Faith & the Wrestle
8 · Iron Calendars
What does it mean to truly live for something, to be willing to die for something — and in a sense, to be dying for it? This is the philosophy I will ride, and I know it works for me. There are vows that I made, and no matter what the cost is, they must be done, point blank period. That's where you thrive. I keep telling myself the same narrative because I have such faith in it: I will stake my existence on the work that must be done right now. And you don't even tolerate vision leaking beyond the work in the now. You do the work that must be done today, and you just do that three hundred times. For a decade. No matter how impossible it is, you drag yourself to execute.
The Markov Vows. Whip yourself into the now. When you know what must be done right here, right now, it is futile and meaningless to plan ahead. What is the best usage of this present slide of my life? If it's the execution of a task you know must be done, then the complementary set of that is low yield. What is the Markov Vow now? Finish this paper. Go. Remember that the complementary set of this one goal is mere distraction.
Every yes to a distraction — to anything in the complementary set of the work that must be done — is a no to your dreams. And every no to those is a yes to that one thing.

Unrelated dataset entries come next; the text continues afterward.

At the ML-HSE level, the (0001) surface of ScInO3 [R-3] (from the bulk band edges) shows an ionization energy of 7.0 eV.
According to ML-r²SCAN+rVV10, a (001)-oriented surface of orthorhombic Cr2TlPuBr10 [No. 38] (from the bulk band edges) has an ionization energy of 6.3 eV.
At the ML-HSE level, a (20-1)-oriented surface of monoclinic C16H12BrN [No. 5] (from the bulk band edges) shows an ionization energy of 5.8 eV.
According to ML-HSE, the (001) surface of NaVH3BP2O10 [C2/c] (from the bulk band edges) has an ionization energy of 7.3 eV.
According to ML-HSE, a (001)-oriented surface of tetragonal titanium dioxide [No. 130] (from the bulk band edges) has an ionization energy of 8.3 eV.
According to ML-r²SCAN, a (001)-oriented surface of monoclinic SnAg2TeO6 [No. 12] (from the bulk band edges) has an ionization energy of 5.5 eV.
According to ML-r²SCAN, the (111) surface of Sr(SCN)2 [C2/c] (from the bulk band edges) has an ionization energy of 6.8 eV.
According to ML-r²SCAN, a (111)-oriented surface of cubic palladium dioxide [No. 225] (from the bulk band edges) has an ionization energy of 7.7 eV.
At the ML-r²SCAN+rVV10 level, a (010)-oriented surface of monoclinic As12PdSe2O26 [No. 12] (from the bulk band edges) shows an ionization energy of 6.0 eV.
According to ML-r²SCAN, the (100) surface of Ca4ZrN4 [P21/c] (from the bulk band edges) has an ionization energy of 2.7 eV.
According to ML-HSE, a (001)-oriented surface of triclinic SrZrV2O8 [No. 2] (from the bulk band edges) has an ionization energy of 8.0 eV.
According to ML-HSE, a (010)-oriented surface of monoclinic CuAgS4 [No. 13] (from the bulk band edges) has an ionization energy of 5.4 eV.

Being open means knowing all the options, but when the soul chooses, willingly abandoning everything else, trusting God's plan. Life happens through you, not to you.
There will be phases of transition that are extremely volatile, and you just have to live through those moments, because the thing you are aiming for needs everything of you cognitively. You have to make a choice and tell the people around you that you have to strip the noise. That is the cost of the work you are doing — everything else has to fade. Learn to let certain things go in phases of transition. You have to let them go, because the counter to that is letting your dreams go, and that is not something I can bear in this phase.
I will get it done or die trying — at least Jesus will know I carried the cross to death. This will be done regardless of my brain exploding from stress and pressure.
What you can be, you should be, and this is how you win. You might get hate from everybody, resentment from family members, scars from stress. But again — what you can be, you must be.
Whenever you have the opportunity to cheer someone on, to give encouragement, compliments, some boost of positive momentum — don't miss it. It's a blessing.
I made vows, and the week would not end if the goal was not done. A week has 110 hours if you sleep and tick off the bare minimum. It was always something insane — finish a textbook, read the Bible ten times — and I would resist for life the urge to pre-plan the future, because God gave me what must be done right now. Do anything that makes forward progress at the cusp of discomfort, and stay in that discomfort.